Talking about money with family and friends can be daunting. I certainly don’t feel comfortable discussing my salary with friends, or asking to borrow money from family when I’m in a pinch financially. But this is important for our financial wellbeing.

Because we fear judgment or causing discomfort, we tend to avoid the topic completely. Vicky Reynal is a psychotherapist and the author of Money on Your Mind: the Psychology Behind Your Financial Habits. “Money remains a taboo in the UK and it’s usually the fear of what goes on in people’s minds – rather than what is in their bank accounts – that stops us from sharing: will they find us impolite raising the topic? Will they judge us or feel judged?,” she explains.

“So instead of taking what feels like a risk in bringing it up, we keep our money worries, questions, doubts to ourselves which only adds to insecurities, loneliness and shame.”

Despite these fears, opening up about money can result in a greater understanding of personal finance and help you get much-needed support.

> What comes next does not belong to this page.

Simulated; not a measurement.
{"formula": "SrYBi2", "space_group": "R-3m", "property": "orbital make-up of the electronic states", "method": {"name": "r²SCAN+rVV10, with Löwdin's projections of the states", "program": "our DFT code", "known_error": "In our tests on 61 crystals, our DFT code and VASP agreed within 0.05 eV on a centre and 1 point on a share nine times in ten, but another choice of orbitals often changes a share by 10 to 60% of itself, and typically moves a centre by 0.1 eV, or by 0.3 for an early metal's d and 0.7 for a metal's p."}, "notes": ["Our DFT code projects the states on free atoms' orbitals, made orthogonal by Löwdin's method, and our own script averages over energy, so counts and shares are approximate.", "A shell's centre is the mean energy of the middle 80% of its filled states, over all its element's atoms, and its marks are the means around their 10% and 90% points. Its count includes its share of the bonds, so a formally empty shell has one too.", "Energies are from the Fermi level, and states are counted down to −17 eV. A shell may have gaps between its marks, so its centre is a mean and needn't be a level. Weight in a distant band can pull a mark far out, and the centre too.", "Densities of states are of both spins, and are converged to about 5%, except beside narrow peaks and in dips. Those at the Fermi level are averaged over about 0.1 eV, so beside a steep edge they take in its tail.", "The rest of the states lies in shells that aren't named, such as most elements' outer s, or in no orbital, as between the atoms. Most metals' empty p shells aren't projected on, so their neighbours' counts and shares take in part of that weight.", "The empty d shell of Sr is projected on for the shares, and not for the counts.", "The d shells of Sr and Y are wide enough to take in part of the neighbours' states, so their weight in the filled states and at the Fermi level can be too high.", "These states are calculated without spin–orbit coupling, which would split Bi 6p."], "values": {"filled_shells": {"Y 4d": {"electrons_per_atom": 1.9, "centre_eV": null, "lower_mark_eV": null, "upper_mark_eV": -0.5}, "Bi 6s": {"electrons_per_atom": 1.7, "centre_eV": -9.89, "lower_mark_eV": -10.2, "upper_mark_eV": -9.4}, "Bi 6p": {"electrons_per_atom": 4.1, "centre_eV": -1.23, "lower_mark_eV": -2.5, "upper_mark_eV": -0.3}}, "states_at_the_fermi_level_per_eV_per_atom": 0.59, "mean_states_per_eV_per_atom_in_ranges_from_the_fermi_level": {"−1.5 to 0 eV": 1.16, "−0.3 to 0 eV": 0.84, "0 to 0.3 eV": 0.42, "0 to 1.5 eV": 0.18}, "shares_at_the_fermi_level_percent": {"Bi 6p": 74, "Sr 4d": 13, "Y 4d": 10, "Bi 6s": 1, "the rest": 3}, "states_at_the_fermi_level_per_eV_per_atom_of_its_element": {"Sr 4d": 0.31, "Y 4d": 0.24, "Bi 6s": 0.006, "Bi 6p": 0.87}}, "structure": {"cell": {"a": 4.545, "c": 23.364}, "sites": [["Sr", "3a", 0, 0, 0], ["Y", "3b", 0, 0, 0.5], ["Bi", "6c", 0, 0, 0.2419]], "relaxed_in": "r²SCAN+rVV10", "starting_structure": "a calculated one from the Alexandria database"}, "ground_state": {"method": "r²SCAN+rVV10", "program": "our DFT code", "energy_above_hull_meV_per_atom": 94, "magnetic_order": "none"}, "notes_on_the_results": {"notes": ["Part of Y 4d lies far down, among the s bands, which pull its lower mark down to −7.4 eV, and can pull its centre too, which comes out at −1.52 eV, so neither is given as a value.", "Within 1.5 eV of the Fermi level the density of states, per eV and atom and averaged over about 0.1 eV, is highest (2.24) at −0.75 eV. It stays above half of that from −1.08 to −0.48 eV. Within 1.5 eV of the Fermi level it is lowest (0.029) at +1.15 eV."]}, "run_times": {"this_property": ["Our DFT code, r²SCAN+rVV10 single point with density of states, 2 runs (4 atoms, 9×9×9 k-mesh, 17×17×17 k-mesh for the density of states): 13 to 25 s each on 16 vCPUs.", "Of these, the runs added for the analysis of the shells (methods run: r²SCAN+rVV10) used 6.7 vCPU-minutes.", "Of these, the runs added for the analysis of the Fermi level (methods run: r²SCAN+rVV10) used 3.5 vCPU-minutes.", "A calculation may also rest on runs that weren't added for it."]}}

Here are some tips to help you navigate these conversations.

Be the first to bring it up

Initiating the conversation can be a relief for others, says Vicky. “Others might feel relief that you are bringing up the subject – research shows that most people feel alone with their money anxieties so having someone make the first step to talking about it is great.” 

Starting the conversation can break the ice and help others feel less isolated in their financial worries.

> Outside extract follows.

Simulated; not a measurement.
{"formula": "C18H14AuCl2PS", "space_group": "P-1", "property": "refractive index and optical absorption", "method": {"name": "r²SCAN+rVV10 by independent particles, moved to HSE06's gap, without excitons, local fields, phonons or spin–orbit coupling", "program": "dft", "known_error": "In our tests on three crystals of molecules or rare-gas atoms the refractive index was 6 to 9% too high, partly because their relaxed cells are denser than the measured ones."}, "notes": ["Local fields, which are strong in a molecule or a molecular ion, would lower the index most along its bonds, and can halve the birefringence. If p, d or f levels of Au form a band edge, spin–orbit coupling mixes them, which can brighten a weak or forbidden transition, though not one that parity forbids, and can shrink the spread between polarisations.", "The onsets rest on HSE06's gap, which is too narrow in such crystals, and leave out excitons, which lower a real edge and so take back much of that error, or reverse it. In our two tests, that gap lay 0.3 and 0.4 eV above the measured edge of absorption.", "Coordinates of k are in the reciprocal axes of the conventional cell.", "The remaining notes are on the crystal's structure and ground state.", "In a crystal of molecules, the gap in r²SCAN+rVV10 was typically 35 to 45% narrower than by G₀W₀ in our tests."], "values": {"refractive_index_at_long_wavelengths": 1.92, "electronic_permittivity": 3.67, "refractive_index_at_589_nm": 1.99, "refractive_index_at_589_nm_by_polarisation": {"at 35° from a": 1.84, "at 29° from c": 2.03, "at 25° from b": 2.08}, "birefringence_at_long_wavelengths": 0.205, "birefringence_at_589_nm": 0.241, "abbe_number": 18, "onset_of_direct_absorption_at_1_per_μm_eV": 3.6, "onset_above_band_gap_eV": 0.06, "onset_of_direct_absorption_at_10_per_μm_eV": 3.97, "direct_absorption_at_589_nm_per_μm": 0, "efficiency_of_an_ideal_solar_cell_0.5_μm_thick_by_direct_absorption_percent": 0.7}, "structure": {"cell": {"a": 7.953, "b": 9.09, "c": 12.416, "alpha": 98.8, "beta": 102.9, "gamma": 89.2}, "sites": [["Au", "2i", 0.1464, 0.1403, 0.1863], ["C", "2i", 0.1125, 0.3384, 0.6122], ["C", "2i", 0.1202, 0.2735, 0.7081], ["C", "2i", 0.119, 0.8087, 0.1605], ["C", "2i", 0.131, 0.6602, 0.1136], ["C", "2i", 0.1684, 0.9264, 0.1118], ["C", "2i", 0.1917, 0.628, 0.0164], ["C", "2i", 0.2115, 0.8639, 0.4072], ["C", "2i", 0.2303, 0.8916, 0.015], ["C", "2i", 0.2352, 0.9879, 0.4907], ["C", "2i", 0.2394, 0.441, 0.6107], ["C", "2i", 0.2407, 0.7432, 0.9675], ["C", "2i", 0.2563, 0.3098, 0.8018], ["C", "2i", 0.3157, 0.7395, 0.4198], ["C", "2i", 0.3599, 0.9863, 0.5886], ["C", "2i", 0.3732, 0.4788, 0.7041], ["C", "2i", 0.3819, 0.4127, 0.7993], ["C", "2i", 0.4392, 0.7389, 0.5182], ["C", "2i", 0.4592, 0.8611, 0.6028], ["P", "2i", 0.0406, 0.858, 0.2846], ["H", "2i", 0.0079, 0.3106, 0.5392], ["H", "2i", 0.0934, 0.5708, 0.1527], ["H", "2i", 0.157, 0.0851, 0.4782], ["H", "2i", 0.2001, 0.513, 0.9794], ["H", "2i", 0.2317, 0.4914, 0.5362], ["H", "2i", 0.263, 0.2585, 0.8761], ["H", "2i", 0.2701, 0.979, 0.9753], ["H", "2i", 0.2874, 0.7188, 0.8911], ["H", "2i", 0.299, 0.6436, 0.3542], ["H", "2i", 0.3796, 0.083, 0.6534], ["H", "2i", 0.4719, 0.56, 0.7042], ["H", "2i", 0.487, 0.4423, 0.8716], ["H", "2i", 0.4461, 0.1414, 0.3199], ["H", "2i", 0.5218, 0.644, 0.5294], ["S", "2i", 0.0603, 0.9363, 0.7278], ["Cl", "2i", 0.1281, 0.3801, 0.2919], ["Cl", "2i", 0.342, 0.2354, 0.0989]], "relaxed_in": "r²SCAN+rVV10", "starting_structure": "a measured one from the Crystallography Open Database"}, "ground_state": {"method": "r²SCAN+rVV10", "program": "dft", "energy_above_hull_meV_per_atom": 168, "magnetic_order": "none"}, "notes_on_the_results": {"notes": ["Every transition is moved up by 0.85 eV, which makes the least direct gap 3.56 eV, as in HSE06. The band gap in HSE06 is 3.54 eV, and without phonons nothing is absorbed between the two.", "The transition across r²SCAN+rVV10's least direct gap, at a point near k = (0.15, 0.01, 0.23), is forbidden or nearly so: its Kane energy 2|p|²/m is under 0.01 eV. The first transition at that point whose mean Kane energy is 1 eV or more lies 1.43 eV higher.", "Some polarisation reaches 1 per μm at 3.56 eV, and at 3.95 eV all of them do, a spread of 0.39 eV. The first polarisation lies at 38° from a and the last at 49° from c, 86° apart. In between, the strongest absorption falls back to 1.0 per μm, at 3.78 eV.", "Up to 11 eV, the mean ε₂, smoothed by 0.1 eV, has peaks of 1.8 at 4.1 eV, 7.9 at 5.5 eV, 2.2 at 8.0 eV and 2.8 at 9.4 eV."]}, "run_times": {"this_property": ["HSE06 single point with band energies (74 atoms, 8 k-points, bands at 6 k-points): 48 s on 32 vCPUs (Intel Xeon).", "r²SCAN+rVV10 single point with independent-particle optics (74 atoms, 24 k-points, 12-point k-mesh for the optics, 326 bands, k·p interpolation between the k-points): 37 s on 16 vCPUs (AMD EPYC).", "r²SCAN+rVV10 single point with independent-particle optics (74 atoms, 24 k-points, 1 k-point for the optics, 108 empty bands): 2.4 min on 16 vCPUs (Intel Xeon).", "Together these used 74 vCPU-minutes."]}}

Start with a personal story or a general statement about financial stress to make others feel more comfortable. Something like, “I’ve been really stressed about my budget lately, have you ever felt the same?” or “I find it hard to get to sleep when I’m worrying about money”.

Choose your words carefully

Money-talk can evoke anxiety so be somewhat cautious when talking about it, Vicky advises. “Most people are not used to money-talk, so be sensitive in your choice of language – avoid accusations, make it more about sharing what you feel.”

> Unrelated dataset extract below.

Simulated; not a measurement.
{"formula": "BaAgSeBr", "space_group": "R-3m", "property": "relaxed structure and formation energy", "method": {"name": "r²SCAN+rVV10", "program": "dft", "known_error": "On layered crystals in our tests, it missed measured formation enthalpies by 0.08 eV per atom and volumes by 1.9% on average. Its competing phases and elements may have used any of our builds. Put on one zero, their energies agreed within 0.13 meV per atom in nine of ten, but about one magnetic run in fifty ended in another state."}, "notes": ["The hull is built from a list of measured and predicted phases of these elements, in the same method. Most of those were relaxed by a learned potential and then loosely by DFT, which in a few left the potential's cell as it was.", "In our tests the cohesive energies of 22 transition metals missed by 0.4 eV per atom on average, and a compound carries its elements' errors in proportion.", "Our list of phases has no other structure of this formula, so none was compared.", "r²SCAN+rVV10 puts Cu's and Ag's filled d levels too high, so such a compound's gap is typically 0.6 to 1.1 eV too narrow, and can close."], "structure": {"cell": {"a": 4.633, "c": 40.244}, "sites": [["Ag", "6c", 0, 0, 0.1902], ["Ba", "6c", 0, 0, 0.4096], ["Se", "6c", 0, 0, 0.1225], ["Br", "6c", 0, 0, 0.2991]], "relaxed_in": "r²SCAN+rVV10", "before_relaxation": {"source": "a calculated one from the Alexandria database", "space_group": "R-3m", "cell": {"a": 4.693, "c": 42.847}, "sites": [["Ag", "6c", 0, 0, 0.1894], ["Ba", "6c", 0, 0, 0.4137], ["Se", "6c", 0, 0, 0.1248], ["Br", "6c", 0, 0, 0.2931]]}}, "values": {"formation_energy_eV_per_atom": -1.529, "energy_above_hull_meV_per_atom": 84, "cohesive_energy_eV_per_atom": 3.92, "band_gap_eV": 1.9, "gap_is_direct": true, "least_direct_gap_eV": 1.9, "density_g_per_cm3": 5.38, "volume_Å3_per_atom": 31.17, "magnetic_order": "none", "dimensions_of_bonding": 2, "is_polar": false, "nearest_neighbours_Å": {"Ag–Se": 2.73, "Ba–Br": 3.16}, "neighbours": {"Ag": "4 Se (1 at 2.73 and 3 at 2.80 Å) and 3 Ag at 3.28 Å [AgSe₄ tetrahedron]", "Ba": "3 Br at 3.16 Å and 3 Se at 3.26 Å [BaBr₃Se₃ octahedron, angles 88 to 94°]", "Se": "4 Ag (1 at 2.73 and 3 at 2.80 Å) and 3 Ba at 3.26 Å", "Br": "3 Ba at 3.16 Å"}, "shortest_distances_of_other_pairs_Å": {"Ag–Ba": 3.79}, "lowest_mixture_of_other_formulas": [{"formula": "BaAg2Se2", "space_group": "Pnma", "share_of_atoms": 0.625, "formation_energy_eV_per_atom": -1.047, "structure_is_by_analogy": true}, {"formula": "BaBr2", "space_group": "Pnma", "share_of_atoms": 0.375, "formation_energy_eV_per_atom": -2.556, "structure_is_from": "the Materials Project"}], "energy_above_that_mixture_meV_per_atom": 84}, "notes_on_the_results": {"notes": ["DFT reaches this structure both by itself and after a learned potential has taken the relaxation's first steps. No distortion of lower symmetry was looked for, except any that an order of spins or orbitals brings, so the crystal may be unstable against one.", "Through its 4 Se, Ag shares edges with 3 Ag and 3 Ba, and corners with 6 Ag (Ag–Se–Ag 112°) and 6 Ba. Through its 3 Se and 3 Br, Ba shares edges with 3 Ag and 6 Ba, and corners with 6 Ag.", "The strongest bonds, judged by their lengths, form layers, and the shortest contact between those is Br–Br at 3.84 Å.", "The formation energy is relative to fcc Ag, bcc Ba, trigonal Se and solid Br₂.", "No moments survive from a start with parallel spins.", "The band gap is direct, at Γ."]}, "run_times": {"relaxation_and_ground_state": ["The learned potential PET-MAD, first guess at the structure, which DFT may not use (8 atoms): 14 s on 4 vCPUs (AMD EPYC).", "r²SCAN+rVV10 single point, 2 runs (8 atoms, 49 k-points, spin-polarised): 12 s each on 4 vCPUs (Intel Xeon).", "r²SCAN+rVV10 relaxation, 3 runs (8 atoms): from 11 s (49 k-points, 2 steps) to 21 s (49 k-points, 7 steps) on 4 vCPUs (Intel Xeon), summing to 48 s.", "r²SCAN+rVV10 relaxation (8 atoms, 169 k-points, 2 steps): 6 s on 16 vCPUs (Intel Xeon).", "r²SCAN+rVV10 single point with band energies, 2 runs (8 atoms, 49 k-points): 8 s (bands at 3 k-points) and 19 s (bands at 45 k-points) on 4 vCPUs (Intel Xeon).", "Together these used 9.1 vCPU-minutes."]}}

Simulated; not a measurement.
{"formula": "Ca2Mg2As2O", "space_group": "I4/mmm", "property": "Seebeck coefficient against doping and temperature", "of": {"carriers": "holes"}, "method": {"name": "Boltzmann equation at a constant relaxation time, on r²SCAN's bands with spin–orbit coupling", "program": "The DFT code and BoltzTraP2 26.3.1", "known_error": "In our only tests with gaps over 1 eV in r²SCAN, on three oxides and TiCoSb, whose gaps reach 2.2 eV, it fell short of all 14 measured coefficients, typically by a third."}, "notes": ["BoltzTraP2 interpolated the bands from 141 k-points that symmetry leaves distinct, and misses further points near the edges by about 1 meV.", "Each mass is that of one parabolic band with as many holes and the same conductivity or Seebeck coefficient.", "The values without an axis are for grains of all orientations side by side.", "While one sign of carrier conducts, the coefficient depends on how the relaxation time changes with energy, and not on its length. The second set of values has scattering in proportion to the density of states, which in doped crystals missed measurements by more, nearly always falling short, and sometimes had the wrong sign.", "Doping only moves the Fermi level in the static crystal's bands, which is crude at 10²¹ per cm³. Phonon drag and polarons are left out, and whether the crystal can be so doped or so heated isn't calculated.", "The remaining notes are on the crystal's structure and ground state.", "The gap in r²SCAN is typically 20 to 30% too narrow, by our tests."], "caution": "Some of these results are doubtful; see the notes after them.", "values": {"net_doping_per_cm3": [1e+18, 1e+19, 1e+20, 1e+21], "seebeck_coefficient_microvolt_per_K": {"300 K": [506, 313, 151, 65], "600 K": [642, 445, 260, 126], "900 K": [726, 529, 337, 175]}, "seebeck_coefficient_with_scattering_by_density_of_states_microvolt_per_K": {"300 K": [409, 219, 78, 23], "600 K": [535, 339, 160, 50], "900 K": [601, 415, 225, 82]}, "seebeck_coefficient_by_axis_microvolt_per_K": {"a": {"300 K": [504, 311, 150, 63], "600 K": [639, 442, 257, 121], "900 K": [719, 523, 330, 167]}, "c": {"300 K": [545, 349, 162, 89], "600 K": [684, 486, 300, 190], "900 K": [799, 602, 409, 244]}}, "conductivity_over_relaxation_time_1e18_per_ohm_m_s": {"300 K": [0.047, 0.46, 4.0, 31], "600 K": [0.037, 0.37, 3.6, 31], "900 K": [0.033, 0.33, 3.2, 29]}, "conductivity_over_relaxation_time_by_axis_1e18_per_ohm_m_s": {"a": {"300 K": [0.067, 0.65, 5.7, 44], "600 K": [0.053, 0.52, 5.0, 42], "900 K": [0.045, 0.45, 4.4, 39]}, "c": {"300 K": [0.0066, 0.067, 0.71, 6.0], "600 K": [0.0069, 0.069, 0.69, 7.6], "900 K": [0.008, 0.08, 0.81, 9.3]}}, "undoped_seebeck_coefficient_microvolt_per_K": {"900 K": -375}, "undoped_seebeck_coefficient_with_scattering_by_density_of_states_microvolt_per_K": {"900 K": -744}, "undoped_seebeck_coefficient_by_axis_microvolt_per_K": {"a": {"900 K": -389}, "c": {"900 K": -149}}, "undoped_conductivity_over_relaxation_time_1e18_per_ohm_m_s": {"900 K": 0.002}, "undoped_conductivity_over_relaxation_time_by_axis_1e18_per_ohm_m_s": {"a": {"900 K": 0.0028}, "c": {"900 K": 0.00035}}, "undoped_carriers_of_each_sign_per_cm3": {"900 K": 1.5e+16}, "fermi_level_below_the_valence_band_top_eV": {"300 K": [-0.08, -0.02, 0.06, 0.22], "600 K": [-0.24, -0.12, 0.01, 0.2], "900 K": [-0.43, -0.25, -0.06, 0.16]}, "conductivity_mass_in_electron_masses": {"300 K": [0.6, 0.62, 0.7, 0.91], "600 K": [0.76, 0.76, 0.79, 0.92], "900 K": [0.86, 0.86, 0.87, 0.96]}, "seebeck_mass_in_electron_masses": {"300 K": [1.1, 1.1, 1.3, 2.2], "600 K": [1.6, 1.6, 1.7, 2.4], "900 K": [2.0, 2.0, 2.1, 2.6]}, "highest_power_factor_over_relaxation_time_1e10_W_per_m_K2_s": {"300 K": 13, "600 K": 49, "900 K": 90}, "doping_at_that_power_factor_per_cm3": {"300 K": 1e+21, "600 K": 1e+21, "900 K": 1e+21}, "seebeck_coefficient_at_that_power_factor_microvolt_per_K": {"300 K": 65, "600 K": 126, "900 K": 175}, "with_a_coefficient_of_at_least_100_microvolt_per_K": {"highest_power_factor_over_relaxation_time_1e10_W_per_m_K2_s": {"300 K": 11}, "doping_at_that_power_factor_per_cm3": {"300 K": 3e+20}, "seebeck_coefficient_at_that_power_factor_microvolt_per_K": {"300 K": 101}}, "gap_of_these_bands_eV": 1.34}, "structure": {"cell": {"a": 4.208, "c": 14.993}, "sites": [["Ca", "4e", 0, 0, 0.1655], ["Mg", "4c", 0, 0.5, 0], ["As", "4e", 0, 0, 0.3698], ["O", "2a", 0, 0, 0]], "relaxed_in": "r²SCAN", "starting_structure": "a calculated one, made by putting other elements into a structure from the Materials Project or the Crystallography Open Database and relaxing it with the learned potential PET-OMat"}, "ground_state": {"method": "r²SCAN", "program": "dft", "energy_above_hull_meV_per_atom": 12, "magnetic_order": "none"}, "notes_on_the_results": {"notes": ["The bands have a gap of 1.34 eV, against a gap of 1.42 eV without spin–orbit coupling.", "Within 0.3 eV of their top, the valence bands have maxima at Γ (one valley), at Γ (one valley, 0.04 eV lower), at Γ (one valley, 0.26 eV lower) and at the zone-boundary point k = (0, 0, 1) (one valley, 0.28 eV lower). Here k is in the reciprocal axes of the conventional cell. Valleys with a barrier of under 15 meV between them count as one.", "At 900 K and light doping, the undoped crystal's own electrons and holes shrink the second set's values, which then hang on the gap.", "The undoped values hang on the gap, and the coefficient above all on the assumption that electrons and holes have the same relaxation time. At 900 K they hold only for a perfect crystal, since a real one's defects can outnumber so few carriers. At 300 and 600 K the gap is too wide for the sums to give them.", "The highest power factor is sought among the dopings of 10¹⁷ to 10²¹ per cm³ that give the coefficient the carriers' own sign, and leave the Fermi level within 0.5 eV of the gap. At 300, 600 and 900 K it is still rising at one of those limits. At 300 K its coefficient is under 100 μV/K in size, so the carriers' own conduction of heat would leave a poor thermoelectric."]}, "run_times": {"this_property": ["r²SCAN+SOC single point with band energies, 3 runs (7 atoms, 64 k-points): from 7 s (bands at 46 k-points) to 9 s (bands at 67 k-points) on 16 vCPUs (AMD EPYC), summing to 24 s.", "BoltzTraP2, band interpolation and Boltzmann transport (7 atoms, 7 bands, 141 irreducible k-points): 4 s on 4 vCPUs (Intel Xeon).", "BoltzTraP2, band interpolation and search for valleys (7 atoms, 7 bands, 141 irreducible k-points): 3 s on 4 vCPUs (Intel Xeon).", "Together these used 6.9 vCPU-minutes."]}}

Focus on your own experiences and feelings rather than making it about the other person’s financial situation. Use “I” statements to avoid sounding accusatory. For example, “I’ve been trying to save more each month and it’s been challenging.”

Respect people’s boundaries

It’s important to respect others’ boundaries if they are not ready to discuss their finances. Vicky notes, “If they tell you they don’t want to talk about money and shut down the conversation you can be curious about why that is, but ultimately if they don’t want to discuss it you need to respect their boundary.”

If someone is reluctant, you could say, “I understand if this is uncomfortable. I’m here to talk whenever you feel ready.”

Highlight the benefits of open dialogue about money

Explain how discussing money openly can be beneficial. Sharing tips and experiences can lead to better financial habits and reduce stress. For example, sharing how you manage your budget can help others learn new strategies.

Mention practical tools that can help manage finances better. For instance, “I use RiseUp’s cash flow feature to keep track of my spending and it’s really helped me stay on top of my budget.”

Talk about financial wellbeing

When discussing money, it’s useful to understand the difference between financial health vs financial wellbeing. Financial health often refers to the state of your finances at a specific time – your savings, debt levels and expenses. Financial wellbeing, on the other hand, takes a broader, more holistic view. It includes not just the state of your finances but also how you feel about your money. It’s about having confidence in your financial future and feeling secure in your financial decisions.

Everyone’s definition of financial wellbeing can vary. What does financial wellness mean to you? For some, it might mean having enough savings for emergencies. For others, it could mean being debt-free. Understanding your own financial wellness goals is crucial for improving your overall financial wellbeing.

Why bother talking about financial wellbeing with friends and family? Well, there are countless financial wellbeing benefits, including reduced stress, better mental health and improved relationships. When you feel confident about your finances, it positively impacts your overall financial wellbeing and mental health.

Looking for financial wellbeing tips? Start off by creating a budget, setting financial goals and using an app like RiseUp, which simplifies managing your money with features like cash flow tracking and personalised insights.

Be a supportive listener

Sometimes, the best thing you can do is listen. Providing a non-judgmental space for others to share their financial concerns can be incredibly supportive.

Show empathy and understanding. Respond with statements like, “That sounds really tough, I’m glad you shared this with me.”

The take home? Talking about money doesn’t have to be stressful. By following the tips above, you can foster more open and productive conversations about finances. Remember, you’re not alone in your financial journey, and sharing your experiences can help build a stronger, more financially confident community.